My specific role initially focused on the overall information architecture and how each new section had to be standardized to utilize the framework but balanced, creating a generic, enough reusable system. This system still needed the flexibility to create unique and creative experiences that didn’t look like we used the same components for everything.

The system had to also support a growing number of acquisitions and new products and even whole product lines that were continuously added to the ecosystem. There were daily challenges with product marketers, product managers and HIPPO stakeholders who tried to break standards at every turn.

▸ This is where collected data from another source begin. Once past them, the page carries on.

Calculated properties

## Mo₄Zr₄SiGe₃ (Pm, No. 6)
GGA-PBEsol results
heat of formation: -0.69 eV atom⁻¹

## MgSn₂PbS₄ (P2/m, No. 10)
HSE06 results
remark: doubtful: it includes the strain energy of another functional's geometry
heat of formation: -0.62 eV atom⁻¹

## Fe₇TiZr (Cm, No. 8)
r²SCAN results
remark: doubtful: it includes the strain energy of another functional's geometry
heat of formation: -0.06 eV atom⁻¹

## BiSe2 (Ibam)
SevenNet-l3i5 (machine-learned potential) results
remark: doubtful
heat of formation: -0.18 eV atom⁻¹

α-potassium hydrogen fluoride, (100) slab, terminated by a half-occupied layer of KH over F by r2SCAN -> vertical relaxation of surface potassium (negative towards the centre of the slab) -0.19 Å, vertical relaxation of surface hydrogen (negative towards the centre of the slab) -0.38 Å
L21 Fe2TiSn, (100) slab, terminated by a half-occupied layer of Fe over TiSn by r2SCAN -> vertical relaxation of surface iron (negative towards the centre of the slab) 0.06 Å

{"formula": "hexagonal CrS", "sg": "P6_3/mmc", "case": "+1.2% isotropic strain within the (0001) plane", "xc": "HSE06 hybrid DFT", "calculated band gap [eV]": 0.00}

r2SCAN on HSE06 geometries predicts that the V_Si–Oᵢ center in diamond cubic silicon (charge -1, spin 1/2, about C2v symmetry, nucleus: Si with 4 Si at 2.36 to 2.37 Å, 6.08 Å from the atom with the most spin, mean of 2 alike) (remark: the isotropic part lacks core polarization) has a Fermi-contact hyperfine coupling a for silicon-29 of -14.2 MHz and an anisotropic HF interaction constant b for ²⁹Si (defined by A∥ = a + 2b) of -1.70 MHz.
transition-state theory on HSE06-D3(BJ)//r2SCAN+rVV10 gives RuO4 adsorbed on a full inhibitor layer of butanoic acid (bound by nPrCOOH + NH2* → C4H7O2* + NH3; 4.3 per nm²) on amorphous Si3N4 with 4.3 NH2 and 4.3 NH per nm² (1.16 nm² cell) (remark: not checked against measurements; one patch of a glass that a learned potential made; the slab has a lower form; with estimated vibrations) an Arrhenius E_des for intact molecular desorption at 250 °C of 0.43 eV, a log10 of the first-order rate constant for molecular desorption in s⁻¹ at 150 °C of 10.2, a log10 of the first-order rate constant for molecular desorption in s⁻¹ at 250 °C of 11.3 and a log10 of the first-order rate constant for molecular desorption in s⁻¹ at 350 °C of 11.9.
a mean-field microkinetic model on RPBE//rev-vdW-DF2 (worse than guessing on published processes) gives thermal atomic layer deposition of molybdenum from Mo(N(CH₃)₂)4 and Si₂H₆ on the Mo(110) surface (doses: 10 Pa for 2 s then 100 Pa for 10 s, with 5 s purges) (remark: this model missed its lab check; the model has no sink for the precursor's carbon, so any that stays limits growth; saturation is unsure, as dense layers rebuild the surface; no growth of Mo, with solid MoSi2 favoured; that may be false, as this functional puts deposition too far uphill) a net GPC (Mo, 100 °C) of 0.00 atoms/nm², a net GPC (Mo, 200 °C) of 0.00 atoms/nm², a net GPC (Mo, 300 °C) of 0.00 atoms/nm² and a net GPC (Mo, 400 °C) of 0.00 atoms/nm².
RPBE//rev-vdW-DF2 predicts that cleavage of hydrogen from surface-bound SiH₃F, with SiH₂F and H both staying adsorbed, on Mo₃Si(110) terminated by silicon (remark: not checked against measurements) has a reaction energy with each species adsorbed separately of 0.38 eV.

When NbWSi [Fmmm] is calculated with HSE, the E_form is -0.4 eV atom⁻¹. We ran SCAN on W2AlSi3 [P4mm] and found that its E_form is -0.2 eV atom⁻¹. When Be5Zr [P6/mmm] is calculated with PET-OMAD-S (machine-learned potential), the E_form is -0.2 eV atom⁻¹. When In2B3As2Sb3 [Imm2] is calculated with AM05, the E_form is 0.3 eV atom⁻¹.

DFT results

In6WO12 (space group R-3), -3.6% uniaxial strain along [0001]
functional: r2SCAN
strain energy: 11.34 meV/atom
stress along the uniaxial loading direction (positive for tension): -8.334 GPa

Mg1 S1 (space group P4₂/mnm)
functional: HSE06
atomic volume: 24 Å³ per atom
expt.: Mg1 S1 (Fm-3m): volume = 17.61 Å³/atom (diffraction)

Na4Pt2S2TeSe (space group Cm)
functional: r2SCAN
ΔH_f: -0.9 eV/atom

Cu1 Si1 (space group Immm), P = 10 GPa
functional: r2SCAN+rVV10
N(E) within ~0.2 eV of E_F: 0.226 states/eV per atom

rhombohedral Bi₂Se₃ (space group R3̄m), -4.5% [0001] uniaxial strain, lateral dimensions fixed
functional: rVV10
minimum optical phonon frequency ω_min at the Γ point (imaginary modes negative): 44.83 cm⁻¹

Mg3 Pd6 Ti2 Zr1 (space group Immm)
functional: r2SCAN
atomic volume: 16 Å³ per atom

Br2 Rb1 (space group C2/m)
functional: PBEsol
Γ-point frequency of the computational cell's topmost phonon branch: 212.9 cm⁻¹

Rh7 V1 (space group Fm3̄m)
functional: rev-vdW-DF2
N(E) within ~0.2 eV of E_F: 0.998 states/eV per atom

DFT (r2SCAN) run on Hf₂ReRh (P4/mmm), with the lattice vectors of Hf₂MnRh finished: bulk modulus = 266 GPa
SevenNet-0 (machine-learned potential) run on InAlS₃ (Pm3̄m) (remark: without LO-TO splitting) finished: highest zone-center phonon frequency = 406 cm⁻¹
hybrid DFT (HSE06) run on CsTlIn2Cl4 (P2/m) (remark: doubtful) finished: hole mass (harmonic mean over directions) = 1.298 m_e
BEEF-vdW run on FeNi₂ (P3̄m1) finished: net magnetic moment = 1.3 μB per atom [lab value: FeNi2 (alloy, Fm-3m): saturation moment per atom = 1.444 μB (2 K, SQUID)]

Much of my day spent outside of design was telling people why we could not build it the way they wanted to this week, and explaining UX fundamentals. Of course, we would always test it if I couldn’t talk them out of it :)

 

To redesign the ecosystem, we identified key flows and high traffic/value pages, as we had to prioritize the design with the development with engineering leaders to deliver exactly what we needed when we needed it. Due to the large size of the site, there was a plan to replace the pages iteratively starting from the top-level navigation and work on the other pages in phases.

We developed rough template page types like home pages, product pages with multiple levels, video and asset repositories, and landing pages, and worked with our partners to start designing with the actual copy and assets.

These pages would serve as the foundation for all other pages types to ensure that components that were created could be used ubiquitously “as is,” across all pages, and be customizable to accommodate edge cases.

 

Video Components and Players

A high degree of use-cases involved the playback of videos, both separately and in playlists. Product demo videos were one but the Dreamforce event also had aspirations of making a digital virtual experience that closely mimicked its live event. All presentations and talks were to be recorded and available—not only real time but for users to view indefinitely.

We spent a lot of research time and effort to come up with different permutations of video players and experiences to be available to content producers for different types of videos. The results of that work can be seen here

 

We had plenty of content and really spent time around not only the taxonomy and organization of that data, but how to retrieve, index and sort the information.  We iterated through search and advanced filters components that would be most useful to users, as well as useful nomenclature and labels that translated Salesforce’s internal speak to useful standard language that would be easy for people to identify and use.

We did extensive usability testing on the filters and search, as it was a central part of the overall experience. We experienced technical difficulties with retrieval of such a large amount of content and worked overall to improve the speed and quality of those search results, particularly when the query did not match the exact taxonomy and required Boolean logic.

 

Results

The framework performed exactly as needed. It standardized the experience over all Salesforce properties, and gave the right toolset to build anything the business needed quickly and efficiently. As everything was standardized, stakeholders could simply pick from an online catalog of components that could then be styled and or customized to accommodate any design.

Eventually, we started wrapping in the larger product lightning design framework (now mature enough), located here, into our components, to provide a seamless experience coming and going out of the larger products like Salescloud.